FSRPN (Fuison SiamRPN tracker), 4th in public dataset.
Thanks to Pro. Xiao-Jun Wu*, Pro. Josef Kittler, Dr. Tianyang Xu, Xuefeng Zhu, Yunkun Li
In FSRPN, spatial attention-based fusion strategy is applied to Siamese CNN framework. The deep features extracted by ResNet-50 from RGB and infrared images, are fused by this strategy to get more accurate and more plentiful information of object. Then, these fused deep features are utilized to track object by RPN-based network.
VOT2019-RGBT subchallenge
The Seventh Visual Object Tracking VOT2019 Challenge Results
Python >= 3.6
Pytorch >= 0.4.1
The FSRPN exploits siamese CNN framework and spatial attention-based fusion strategy [1] for tracking. ResNet-50 [2] is used to extract multi-layers (three layers) deep features from RGB and infrared images, respectively. Before feeding into region proposal sub-networks, these features are fused by spatial attention-based fusion strategy based on l_1-norm in each layer. Then, these fused deep features and the region proposal sub-network are utilized to RPN networks to determine the position of object. The FSRPN is based on SiamRPN++ [3].

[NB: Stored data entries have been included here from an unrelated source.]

{"formula": "Mg7Sb2F20", "sg": "C2/m", "xc": "ML-HSE06", "estimated energy band gap [eV]": 5.91}
{"formula": "AgIn gate electrode on a-HfSiO4", "xc": "ML-r2SCAN", "remark": "a learned potential made the glass", "work of separation with slabs frozen at the interface geometry [J/m²]": 0.23}
{"formula": "TiAl(101)/Ta2O5(100) (B-type pentoxide structure) interface", "xc": "ML-r²SCAN+rVV10 with HSE06 band edges", "Ec − EF at the interface [eV]": 0.71}
{"formula": "I41md NbP(001) on Cm AlGa3N4(010) [wurtzite (11-20)]", "xc": "ML-r²SCAN+rVV10 with HSE06 band edges", "remark": "this method failed a lab check", "Ec − EF at the interface [eV]": 1.39}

Within ML-r²SCAN, the (10-11) surface of Rh8Ga [R-3] is found to have a specific surface energy of 2.34 J/m2.
Within ML-r2SCAN+U, Mg7V4NiO12 [C2/c] is found to have a bulk elastic modulus of 175 GPa.
Within ML-r2SCAN+rVV10 with HSE06 band edges, a Fm-3m Al(110)/I-42d AgAlS<sub>2</sub>(101) stack (remark: this method failed a lab check) is found to have an E<sub>c</sub> − E<sub>F</sub> at the interface of 1.32 eV.
an orthorhombic B1 Cs1 O4 Si1(110) slab [Pna2<sub>1</sub>] (from the bulk band edges) was studied in ML-r²SCAN, where its ionization energy equals 5.93 eV.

RaAs₈ in #2, cobalt replacing radium
functional: ML-r2SCAN with HSE06 band edges
remark: further charges may be stable
transition level below conduction band (+1/0): 0.97 eV

ZnRh2Se4 in Fd-3m, Cl on Se's site
functional: ML-r2SCAN with HSE06 band edges
remark: further charges may be stable
transition level below conduction band (+1/0): 0.08 eV

cadmium diphosphide in #33, oxygen replacing phosphorus
functional: ML-r2SCAN with HSE06 band edges
remark: further charges may be stable
transition level below conduction band (+1/0): 1.01 eV

As2Te3 in C2/m, O on As's site
functional: ML-HSE
remark: further charges may be stable
transition level below conduction band (+1/0): 0.40 eV

CuSc₂TeO₆ in #62, protactinium replacing scandium
functional: ML-HSE
remark: further charges may be stable
transition level below conduction band (+1/0): 0.79 eV

AgBaS2 in P3m1, La on Ba's site
functional: ML-HSE
remark: further charges may be stable
transition level below conduction band (+1/0): 0.08 eV

Cu₂HgSiTe₃S in #8, lanthanum replacing mercury
functional: ML-r2SCAN+rVV10 with HSE06 band edges
remark: further charges may be stable
transition level below conduction band (+1/0): 0.01 eV

aluminum nitride in #136, titanium replacing aluminum
functional: ML-r2SCAN with HSE06 band edges
remark: further charges may be stable
transition level below conduction band (+1/0): 1.68 eV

{"compound": "As6 N7 Yb4", "space_group": "Im-3m, cubic", "method": "ML-r2SCAN meta-GGA", "ε2 at 1.25 eV excluding the intraband (Drude) term": 6.7}
{"compound": "Mg1 Pt2 Rh1", "space_group": "Fm-3m, cubic", "method": "ML-r2SCAN meta-GGA", "ε2 at 1.25 eV excluding the intraband (Drude) term": 35.8}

Estimates, from a fitted model

For each compound: ML-estimated bulk modulus [GPa]; ML-estimated formation enthalpy [eV/atom]; ML-estimated room-temperature thermal conductivity [W/(cm K)]
Zr0.81Se1.88S0.12: 40 -1.42 0.0291
O6Sm3Yb: 140 -3.81 0.0348
Tl1.91Cd0.09Mn2O7: 200 -1.45 0.0323
Lu2O7Rh2: 210 -2.34 0.0335
SrZrF6: 41 -4.09 0.0217
Zn0.99Fe0.01CO3: 130 -1.69 0.0356
Cu2Ir: 210 0.05 0.71
AsCuF9Na2: 33 -2.44 0.0171
CHo2P6Si4 (P21/c): 74 -0.64 0.0363
Li5Ni3N2.96O0.04: 73 -0.43 0.339
Sr3.5Ho0.5Bi3: 35 -1.02 0.0075
CrKO6Si2 (C2/c): 110 -2.84 0.0438
Ni2Pt3Sm4 (P2/m): 100 -0.87 0.089
CP2Se: 14 0.32 0.067
Co4P12Sc: 150 -0.56 0.094
InO3Yb: 170 -2.86 0.087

The fusion strategy comes from DenseFuse.
[1] Li H, Wu X J. Densefuse: A fusion approach to infrared and visible images[J]. IEEE Transactions on Image Processing, 2018, 28(5): 2614-2623.

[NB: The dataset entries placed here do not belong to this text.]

Li2ZnF4 (P4_122, #91) was studied in ML-r²SCAN + spin-orbit coupling, where its conduction-electron spin splitting equals 0.0 meV.
Within ML-r²SCAN, Sr2Pd4Ge3Bi (P-4m2, #115) is found to have an interband part of Im ε(ω) at a photon energy of 5 eV of 6.93.
Within ML-r²SCAN, HfOs2 (I4_1/amd, #141) is found to have a tensile modulus of 297 GPa.
Within ML-r²SCAN, Zr4Co3Os (Pmmm, #47) is found to have a density of states at the Fermi level of 0.499 per eV per atom.
Within ML-r²SCAN+rVV10, Rb8PdI6 (Pm-3m, #221) is found to have an average elastic wave velocity vm of 1.57 km/s.
Within ML-r²SCAN+U shifted to the HSE06 gap, MnGeF6 (R-3) is found to have a no(589 nm) of 1.46.
Within ML-r²SCAN+rVV10, Rh(111) on InTaO4(−111) (wolframite structure) (remark: this method failed a lab check) is found to have a work of adhesion (limited to the metal's work of cohesion) of 1.54 J/m2.
C in an interstitial position (C_i) in zinc silicate-II was studied in ML-r²SCAN, against HSE06's band edges, where its deepest defect transition level, from the nearer of the VBM and CBM equals 2.12 eV.
Within ML-r²SCAN, Mg3B6O11F2 (P2_1, #4) is found to have an electron polaron binding energy Ep of 225 meV.
ordered AlSe0.5S0.5 (R3m, #160) was studied in ML-r²SCAN, where its magnitude of the hydrostatic piezoelectric coefficient dh equals 1.81 pC/N.
Cs3LaBi2Se6 (C2/m, #12) was studied in ML-r²SCAN + spin-orbit coupling, where its band gap Eg including spin-orbit coupling (r2SCAN) equals 1.68 eV.
Within ML-r²SCAN, Y3Co4Ge2Si2 (Immm, #71) is found to have a transport spin polarization Pt of 19 %.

ML estimates for possibly hypothetical materials (not calculations):

Calculations on VInZnO<sub>4</sub> (C2/m, #12) with ML-HSE yield a high-frequency relative permittivity of 4.2.

With ML-HSE, we obtain for NH4AmHP3O10 (P-1) a high-frequency relative permittivity of 2.6.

Machine-learning estimates for possibly hypothetical materials.

When melt-quenched amorphous Te₀.₆₅Zr₀.₁₆Ta₀.₁₃La₀.₀₆O₂.₀₃₅ is calculated with ML-r2SCAN+rVV10 (remark: a learned potential made the glass), the energy of formation from the elements is -1.93 eV per atom.
We ran ML-r2SCAN+rVV10 on melt-quenched amorphous SiYOxNy (Si:Y = 75:25, O:N = 35:65) (remark: a learned potential made the glass) and found that its energy of formation from the elements is -1.92 eV per atom.
When melt-quenched amorphous SrSiOxNy (Sr:Si = 62:38, O:N = 66:34) is calculated with ML-r2SCAN+rVV10 (remark: a learned potential made the glass), the energy of formation from the elements is -2.49 eV per atom.
When a-B₁₆Fe₇₁Ga₁₃ is calculated with ML-r²SCAN (remark: a learned potential made the glass), the energy of formation from the elements is 0.02 eV per atom.
When melt-quenched amorphous Si₀.₇₈P₀.₁₅In₀.₀₇O₂.₀₄ is calculated with ML-r2SCAN+rVV10 (remark: a learned potential made the glass), the energy of formation from the elements is -2.77 eV per atom.
When amorphous Fe79P21 oxynitride with 39% N is calculated with ML-r2SCAN+rVV10 (remark: a learned potential made the glass), the energy of formation from the elements is -1.42 eV per atom.
We ran ML-r2SCAN+rVV10 on melt-quenched amorphous Hf₀.₈₁Al₀.₁₄Mg₀.₀₅O₁.₈₈ (remark: a learned potential made the glass) and found that its energy of formation from the elements is -3.64 eV per atom.
We ran ML-r2SCAN+rVV10 on melt-quenched amorphous In₀.₅₂P₀.₂₄Zn₀.₁₄Si₀.₁O₁.₇₂ (remark: a learned potential made the glass) and found that its energy of formation from the elements is -2.14 eV per atom.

Ba$_3$As$_2$O$_8$(01-12) on triclinic HfZrO$_4$(001) [baddeleyite (001)]
functional: ML-r2SCAN+rVV10
interface dipole: -1.80 eV

LaVO$_4$(001) on Bi$_2$OS$_2$(001)
functional: ML-r2SCAN+rVV10
interface dipole: 0.08 eV

Pd$_3$Sn(100) on Sb$_2$Te$_3$(0001)
functional: ML-r2SCAN+rVV10
interface dipole: 0.49 eV

Pa-3 PtP2(110) on P4/nmm AgLaOS(001), fit 2
functional: ML-r2SCAN+rVV10
interface dipole: 0.78 eV

SiO$_2$(100) (P4$_1$2$_1$2) on ZrSiO$_4$(100)
functional: ML-r2SCAN+rVV10
interface dipole: 1.59 eV

V$_2$MoO$_8$(010) on Ga$_2$AsP(100) [zincblende (110)]
functional: ML-r2SCAN+rVV10
interface dipole: 1.51 eV

monoclinic MoO$_2$(100) on WS$_2$(0001)
functional: ML-r2SCAN+rVV10
interface dipole: -0.02 eV

K(110) on TiO$_2$(100) (P4$_2$/mnm)
functional: ML-r2SCAN+rVV10
interface dipole: -2.99 eV

P4/mmm NbIr(110) on Fm-3m MgO(100)
functional: ML-r2SCAN+rVV10
interface dipole: 2.18 eV

I-4 Ni3P(110) on P-4m2 AlInP2(100) [zincblende (110)]
functional: ML-r2SCAN+rVV10
interface dipole: 0.07 eV

P4mm BaTiO3(100) on P42/mnm SnO2(100)
functional: ML-r2SCAN+rVV10
interface dipole: -1.03 eV

Cm ScAl3N4(010) [wurtzite (11-20)] on P-1 HfZrO4(001) [baddeleyite (001)]
functional: ML-r2SCAN+rVV10
interface dipole: -1.11 eV

Ba$_3$SnO(110) on SnO(001)
functional: ML-r2SCAN+rVV10
interface dipole: -2.21 eV

tetragonal GeO$_2$(100) on HfSiO$_4$(110)
functional: ML-r2SCAN+rVV10
interface dipole: 0.35 eV

AlAs(110) on Bi$_2$Te$_3$(0001)
functional: ML-r2SCAN+rVV10
interface dipole: 0.33 eV

HfSe$_3$(001) on RbHoSe$_2$(10-14)
functional: ML-r2SCAN+rVV10
interface dipole: 0.29 eV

[2] He K, Zhang X, Ren S, et al. Deep residual learning for image recognition[C]//Proceedings of the IEEE conference on computer vision and pattern recognition. 2016: 770-778.

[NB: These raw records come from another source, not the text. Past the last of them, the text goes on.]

Sc2TcAu (Fm-3m, No. 225) | ML-r2SCAN | plasma frequency 4.1 eV
molybdenum(110)/zinc aluminate (001) (spinel type) | ML-r2SCAN+rVV10 with HSE06 band edges | electron barrier 2.2 eV
β-Ga2O3(001)/titanium diboride interface | ML-r2SCAN with HSE06 band edges (remark: this method failed a lab check) | electron barrier 0.1 eV
KLi2LaO3 (013) surface (Pnma, No. 62), from the bulk band edges | ML-r2SCAN | ionization potential 4.0 eV
Tl3Ba2UTe6 (P-1, No. 2) | ML-r2SCAN and r2SCAN+rVV10 | static dielectric constant 21
F-43m InSb(110) on Pna21 CdP2(100) | ML-r2SCAN+rVV10 (remark: this method failed a lab check) | work of separation 0.5 J/m²
BaCa6Pd3O12 (C2, No. 5) | ML-r2SCAN | formation energy -2.3 eV per atom
MgP2 (Pna21, No. 33) | ML-r2SCANh | static dielectric constant 8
compound	space group	theory	ωp,max [eV]
tetragonal Sn4Co2ZnAl	P4/mmm, #123	ML-DFT (r2SCAN)	4.2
zirconium in P6/mmm, hexagonal, dilute Sn impurity
functional: ML-r²SCAN
heat of solution from its element: -1.2 eV

face-centered cubic gold, dilute Co impurity
functional: ML-r²SCAN
heat of solution from its element: 0.6 eV

tin in I4_1/amd, tetragonal, dilute Sb impurity
functional: ML-r²SCAN
heat of solution from its element: 0.2 eV

rhodium in Fm-3m, cubic, dilute Zr impurity
functional: ML-r²SCAN
heat of solution from its element: -2.3 eV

# Surrogate-model predictions for materials that may not exist

## C34H32CoN6O6 (P-1)
ML-r2SCAN+rVV10 results
hole mass: 21.5 m_e

## KAg2PSe4 (I222)
ML-r2SCAN+rVV10 results
hole mass: 0.40 m_e

## Y14Mg9Te29Se (Pnma)
ML-r2SCAN+rVV10 results
hole mass: 0.73 m_e

## Co2NiPbBr6F6 (P1)
ML-r2SCAN+U+rVV10 results
hole mass: 2.75 m_e

## Be(NH3)2F2 (P21/c)
ML-r2SCAN+rVV10 results
hole mass: 4.7 m_e

## Mn2O2(PO4) (C2/m)
ML-r2SCAN+U results
hole mass: 2.70 m_e

## Tl2CuFeF6 (R-3)
ML-r2SCAN+U results
hole mass: 2.71 m_e

## La2ScTl18AgTe14 (R3m)
ML-r2SCAN+rVV10 results
hole mass: 0.43 m_e

## Cd2As2O7 (C2/c)
ML-r2SCAN results
hole mass: 2.48 m_e

## SnTeO4 (Pnna)
ML-r2SCAN results
hole mass: 2.91 m_e

## Ba2Co(SO3)3 (P-1)
ML-r2SCAN results
hole mass: 14.2 m_e

## C14H14O2S (Pc)
ML-r2SCAN+rVV10 results
hole mass: 8.4 m_e

## K2TlIrCl6 (Fm-3m)
ML-r2SCAN+rVV10 results
hole mass: 3.2 m_e

## AgIrS2 (P6_3/mmc)
ML-r2SCAN results
hole mass: 1.13 m_e

## Cs2Ni6O7 (P42/mnm)
ML-r2SCAN results
hole mass: 3.10 m_e

## RaCa4Te5 (C2/m)
ML-r2SCAN+rVV10 results
hole mass: 0.65 m_e

## KBaCaYTe4 (P2/m)
ML-r2SCAN+rVV10 results
hole mass: 0.62 m_e

## GeS (R-3m)
an ML model of a calculation of effective masses (r2SCAN on HSE06+D3's structure, without spin-orbit coupling) results
mean hole mass: 0.40 mₑ

## Cu2O(SeO4) (C2/c)
ML-r2SCAN results
hole mass: 5.3 m_e

## Mn3TiTe4 (P-43m)
ML-HSE06 with spin-orbit coupling where it matters, averaged at 300 K, over all directions results
mean hole mass in HSE06: 1.37 mₑ

## NaBeInBr4 (P2_1/m)
ML-r2SCAN+rVV10 results
hole mass: 1.17 m_e

## La2Pa2O7 (Fd-3m)
ML-r2SCAN+U results
hole mass: 5.5 m_e

## Sn2GaSbN4 (Pmn2_1)
ML-r2SCAN results
hole mass: 0.72 m_e

## DyYGaFeO6 (P2/c)
ML-r2SCAN results
hole mass: 4.3 m_e

## CoGe2BiF10 (P1)
ML-r2SCAN results
hole mass: 13.1 m_e

## LaSiBO5 (P3_1)
ML-r2SCAN results
hole mass: 2.76 m_e

## C7H14NiN4S2 (P2_1)
ML-r2SCAN+rVV10 results
hole mass: 8.6 m_e

## CaLa2MnO6 (R-3)
ML-r2SCAN+U results
hole mass: 2.61 m_e

## PbP6N12H4 (Fmm2)
ML-r2SCAN results
hole mass: 2.42 m_e

## Te3GaAl10O18 (P1)
ML-r2SCAN, averaged at 300 K, over all directions results
mean hole mass: 5.1 mₑ

## RbNaNpBr6 (Fm-3m)
ML-r2SCAN+rVV10 results
hole mass: 13.7 m_e

## GeAsO2 (P1)
ML-r2SCAN+U results
hole mass: 1.08 m_e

Output of a DFT surrogate for materials that may not exist (not simulated directly):

Calculations on Ca$_3$Ni$_8$Ga$_4$ (P6$_3$mc, hexagonal) with ML-r2SCAN+rVV10 yield a K$_0$ of 111 GPa.
With ML-HSE06+SOC, we obtain for the interface of Ge$_{0.78125}$Si$_{0.21875}$ with Ge$_{0.9375}$Si$_{0.0625}$ (substrate: GaAs(001)) (remark: this method failed a lab check) a ΔE$_v$ (Si$_{0.21875}$Ge$_{0.78125}$ relative to Si$_{0.0625}$Ge$_{0.9375}$) of -0.1 eV.
Calculations on CsKRb$_4$SbP (Cm, monoclinic) with ML-r2SCAN+rVV10 yield a formation energy per atom of -0.4 eV atom⁻¹.
Calculations on Ta$_5$Ag (Cmmm, orthorhombic) with ML-PBEsol yield an intrinsic resistivity at 300 K of 30 μΩ·cm.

[3] Li B, Wu W, Wang Q, et al. SiamRPN++: Evolution of Siamese Visual Tracking with Very Deep Networks[J]. arXiv preprint arXiv:1812.11703, 2018.
Please copy the model file('model.pth') to 'FSRPN/siamrpn_model/siamrpn_r50'.
The pre-trained model can be downloaded from google drive and baidu yun with extraction code '4bhx'.
run_tracker_siamrpn.py